Baltimore County drug trial opens for fiance of Korryn Gaines

Kareem Courtney sits behind attorney J. Wyndal Gordon during a news conference last year. A trial for Courtneyon drug charges began Wednesday.

It might have seemed like a run-of-the-mill drug prosecution — police say they found 75 capsules of heroin in an apartment, hidden in a plastic bag placed atop a kitchen cabinet.

But as jurors in a Baltimore County courtroom learned Wednesday, this wasn't the usual drug case. Police say they found the heroin during a search of 23-year-old Korryn Gaines' Randallstown apartment after a county tactical officer shot and killed her there.


The shooting, in which Gaines' 5-year-old son was also wounded, stirred controversy and drew attention from around the nation.

Her fiance, Kareem Courtney, 39, is facing several drug charges, including possession with intent to distribute, a felony. His trial opened Wednesday in Baltimore County Circuit Court.


Prosecutor Daniel Bernard Trimble told jurors he knew that some of them had probably heard about Gaines.

He said the heroin found was packaged to be sold, and that it had been placed in an area where the young children in the apartment could not reach it.

"Use your common sense," Trimble told the jury.

Defense lawyer J. Wyndal Gordon said Courtney did not live at the Randallstown apartment but at a home in Baltimore.

His driver's license contained the city address, and police did not find men's clothing or toiletries at Gaines' apartment, Gordon said.

Courtney and Gaines "were engaged, but they weren't necessarily shacking up," he said.

Gordon said the state would not prove his client's guilt beyond a reasonable doubt.

"This case is about prosecutorial overreach," he said.


As the case opened, jurors heard about the events that led to the standoff between Gaines and police on Aug. 1.

Police went to the apartment on Sulky Court that morning to serve arrest warrants on her and Courtney. The warrant for Gaines was for her alleged failure to appear in court on charges stemming from a traffic stop. The warrant for Courtney was connected to allegations that he had assaulted Gaines at the apartment.

Jurors heard testimony Wednesday from Officers Allen Griffin and John Dowell, who went to the home to serve the warrants. Griffin said he knocked on the door and no one answered. But they said they believed that someone was inside after hearing noises from the apartment.

Another officer got a key from the rental office, according to testimony. Police tried to open the door, but a chain lock was on it. Griffin said he tried to push the door in with his shoulder. When the door still didn't open, Dowell kicked it in.

Griffin described entering the apartment and seeing a woman, later identified as Gaines, with a gun.

"I said, 'Gun, gun, gun!'" to let the other officers know, he said.


Courtney surrendered to police and left the apartment with his young daughter before an hours-long standoff ensued.

Both Griffin and Dowell are defendants in a wrongful-death lawsuit filed by members of Gaines' family, as well as Courtney.

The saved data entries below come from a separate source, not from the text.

Simulation summary

Compound	Symmetry	Case	measured	Functional	Calculated band gap [eV]
Sc2SbAsO6	R3m	biaxially strained by -0.8% in the (10-10) plane	-	hybrid DFT (HSE06)	5.14
NaPt3B	P6/mmm	-	-	mBEEF	0.00
triclinic Mg2V2O7	-	uniaxial strain ε = +1.6% along [100]	-	HISS	5.00
GeSe2O6	P21/c	+1% (100) biaxial strain, out-of-plane dimension fixed	unstrained GeSe2O6 (P21/c): band gap 5.27 eV (powder, optical diffuse reflectance)	hybrid DFT (HSE06)	5.72
Pt2CuGa	Fm-3m	-	-	DFT (LDA)	0.00
Ti3S2Se4	P3m1	on the lattice of Zr3S2Se4	-	HSE06+D3(BJ)	0.83
LiNbO3-type ZnTiO3	R3c	uniaxial strain ε = -1.5% along [0001]	unstrained ZnTiO3 (R-3): band gap 3.1 eV	hybrid DFT (HSE06)	4.57
SnSe2	C2221	-	SnSe2 (P-3m1): band gap 1.03 eV (n-type)	hybrid DFT (HSE06)	1.82
ordered PbS0.25Te0.75	R3m	-	-	GAM	0.57
BiSeBr	P63mc	biaxially strained by +0.75% in the (0001) plane	unstrained BiSeBr (Pnma): optical gap 1.54 eV (light polarised E perpendicular to c)	HSE06+D3	1.94
SrGa2Si2	P-3m1	-	-	DFT (r2SCAN)	0.00
ordered Ge0.6Si0.4	R-3m	biaxially strained by +1.5% in the (0001) plane	Ge0.6Si0.4 (alloy, amorphous): optical gap 1.53 eV (film, hydrogenated (about 10 at.% H), E04 gap (absorption 10^4 cm-1), photothermal deflection spectroscopy)	optB88-vdW	0.33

CsNa4LiBi2 (P3m1) / B1WC (remark: doubtful: it includes the strain energy of another functional's geometry) / excess enthalpy over a mechanical mixture of P3m1 CsNa5Bi2 and P3m1 CsLi5Bi2: 25.40 meV atom⁻¹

Formula	Symmetry	Theory	Result
NiTlAtO6	P312, No. 149	r2SCAN+U	interband ε2 (0.5 eV) 1.2; interband ε2 (0.75 eV) 0.81; interband ε2 (1 eV) 1.2; interband ε2 (1.25 eV) 2.3; interband ε2 (1.5 eV) 2.7; interband ε2 (2 eV) 2.8
intermetallic Mg2TiFeRh4	P4/mmm, No. 123	DFT-r2SCAN	interband ε2 (3 eV) 21; interband ε2 (5 eV) 8.0
intermetallic ScNi2Al	Fm-3m, No. 225	DFT-r2SCAN	interband ε2 (0.5 eV) 30; interband ε2 (0.75 eV) 30; interband ε2 (1 eV) 49; interband ε2 (1.25 eV) 18; interband ε2 (1.5 eV) 9.1; interband ε2 (2 eV) 9.9
YAuGa6	P4/mmm	DFT-r2SCAN	interband ε2 (3 eV) 21; interband ε2 (5 eV) 5.4
yttrium arsenide (Y3As2)	P-3m1, No. 164	r2SCAN+rVV10	interband ε2 (0.5 eV) 13; interband ε2 (0.75 eV) 18; interband ε2 (1 eV) 21; interband ε2 (1.25 eV) 23; interband ε2 (1.5 eV) 13; interband ε2 (2 eV) 8.1
BaIrSn	C2/m	DFT-r2SCAN	interband ε2 (0.5 eV) 34; interband ε2 (0.75 eV) 26; interband ε2 (1 eV) 22; interband ε2 (1.25 eV) 17; interband ε2 (1.5 eV) 17; interband ε2 (2 eV) 13
intermetallic TaRuRh2	P4/mmm, No. 123	DFT-r2SCAN	interband ε2 (0.5 eV) 51; interband ε2 (0.75 eV) 32; interband ε2 (1 eV) 29; interband ε2 (1.25 eV) 41; interband ε2 (1.5 eV) 32; interband ε2 (2 eV) 34
intermetallic MgCoAl4	Pmma, No. 51	DFT-r2SCAN	interband ε2 (0.5 eV) 33; interband ε2 (0.75 eV) 40; interband ε2 (1 eV) 34; interband ε2 (1.25 eV) 30; interband ε2 (1.5 eV) 28; interband ε2 (2 eV) 33
intermetallic Zr5Ru6Sn	Immm, No. 71	DFT-r2SCAN	interband ε2 (3 eV) 23; interband ε2 (5 eV) 16
intermetallic Sc3IrGa5	Amm2, No. 38	DFT-r2SCAN	interband ε2 (0.5 eV) 38; interband ε2 (0.75 eV) 25; interband ε2 (1 eV) 30; interband ε2 (1.25 eV) 27; interband ε2 (1.5 eV) 25; interband ε2 (2 eV) 21
Mo2MnSnN	P4/mmm	DFT-r2SCAN	interband ε2 (0.5 eV) 80; interband ε2 (0.75 eV) 50; interband ε2 (1 eV) 39; interband ε2 (1.25 eV) 29; interband ε2 (1.5 eV) 32; interband ε2 (2 eV) 23
Ti4SiB	P4/mcc, No. 124	DFT-r2SCAN	interband ε2 (3 eV) 15; interband ε2 (5 eV) 9.5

The other defendants are the county and Royce Ruby Jr., the officer who killed Gaines. Gordon is among the attorneys representing the family in the civil litigation.

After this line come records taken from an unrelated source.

First-principles data

We ran OFR2 on Ca4N4SeS (C2, monoclinic) (remark: doubtful: it includes the strain energy of another functional's geometry) and found that its energy of mixing from Ca2N2S and Ca2N2Se in the C2/c structure is 2.437 meV/atom.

DFT results

The reaction [C6H15O3Si]* + Hf(OtBu)4 → OtBu* + [C6H15O3Si]Hf(OtBu)3* (Hf(OtBu)4 = tetrakis(tert-butoxo)hafnium) at a full inhibitor layer of trimethoxy(propyl)silane (bound by Si(nPr)(OMe)3 → SiC6H15O3* + ½ H2; 1.9 per nm²), less one molecule per cell, on bare Ru(0001) slab (1.57 nm² of surface per supercell) was studied in r2SCAN+rVV10 (remark: an unconfirmed saddle), where its transition-state Bader charge of the reacting Ru atom equals 0.02 e and its transition-state Bader charge of the reacting Hf atom equals 2.67 e.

WC gives SC16 gallium(III) arsenide (110) in Pa-3 (slab thickness = 9.7 Å) (remark: doubtful: it includes the strain energy of another functional's geometry) a γ_surf of 0.7 J/m^2. Measurements on GaAs (zinc-blende, F-43m) find a surface energy of 0.86 J/m² ((110) face).
r²SCAN predicts that Fe3Ge (111) in Pm-3m (slab thickness = 8.4 Å) (remark: doubtful: it includes the strain energy of another functional's geometry) has a γ_surf of 1.7 J/m^2.
DFT-LDA predicts that w-aluminium nitride (10-10) (slab thickness = 13.5 Å) (remark: doubtful: it includes the strain energy of another functional's geometry) has a γ_surf of 2.6 J/m^2.
PET-OMAD-S (machine-learned potential) gives Mo2TaW (110) in Fm-3m (slab thickness = 9.0 Å) a γ_surf of 3.1 J/m^2.
Stillinger-Weber (force field) gives 4H-zinc(II) sulfide (10-10) in P63mc (slab thickness = 6.7 Å) a γ_surf of 1.0 J/m^2.
rigid-ion Morse (force field) predicts that a (001) slab of bridgmanite (magnesium metasilicate) in Pnma (slab thickness = 7.1 Å) has a γ_surf of 1.9 J/m^2.
DFT-LDA gives the (100) surface of MgPb in C2/m (11.0 Å film) (remark: doubtful: it includes the strain energy of another functional's geometry) a γ_surf of 0.5 J/m^2.
WC predicts that L12 FeNi3 (111) in Pm-3m (slab thickness = 4.1 Å) (remark: doubtful: it includes the strain energy of another functional's geometry) has a γ_surf of 2.3 J/m^2.
GGA-PBE gives the (11-20) surface of InScNBi in P3m1 (3.6 Å film) (remark: doubtful: the cells may differ in a second way, such as a distortion that only some of them made, so their differences needn't come from the stated change) a γ_surf of 0.1 J/m^2.
GGA-PBE predicts that tungsten mononitride (10-10) in P63mc (slab thickness = 7.5 Å) has a γ_surf of 1.4 J/m^2.
GGA-PBEsol predicts that the (100) surface of NaAlGe in P4/nmm (4.2 Å film) has a γ_surf of 0.6 J/m^2.
GGA-PBE predicts that AlSiY (110) in Cmcm (slab thickness = 14.8 Å) (remark: doubtful: it includes the strain energy of another functional's geometry) has a γ_surf of 1.4 J/m^2.
MACE-MPA-0 (machine-learned potential) gives the (111) surface of Ni in Fm-3m (16.3 Å film) a γ_surf of 2.6 J/m^2. As measured, Ni (Fm-3m) has a mean surface energy of 2.385 J/m² (high temperature, printed temperature unit doubtful).
PBE+D4 gives L12 Ag3Au (111) in Pm-3m (slab thickness = 9.6 Å) (remark: doubtful: it includes the strain energy of another functional's geometry) a γ_surf of 1.3 J/m^2.
r²SCAN gives AsIn3PSb (010) in Imm2 (slab thickness = 8.7 Å) (remark: doubtful: it includes the strain energy of another functional's geometry) a γ_surf of 0.5 J/m^2.
SevenNet-0 (machine-learned potential) gives CoGeNiSi (010) in Pmc21 (slab thickness = 11.6 Å) a γ_surf of 1.7 J/m^2.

The lawsuit accuses police of illegally entering Gaines' home. The Police Department and county prosecutors say they determined that the entry was legal.

No criminal charges were filed against officers involved in the shooting, which prosecutors ruled was legally justified.

Jurors also heard Wednesday from several other witnesses for the prosecution, including McDonnell Jones, a homicide detective who was one of about seven officers who searched the apartment after the shooting. He said he found the heroin in a black plastic bag on top of the cabinet.

Throughout his cross-examination of Jones, Gordon raised questions about the search and the warrant that authorized it.


Courtney's trial is scheduled to resume Thursday morning. He was also charged with several weapons-related counts after the search. Prosecutors have said they would dismiss those charges because the only firearm in the home was the shotgun, which belonged to Gaines.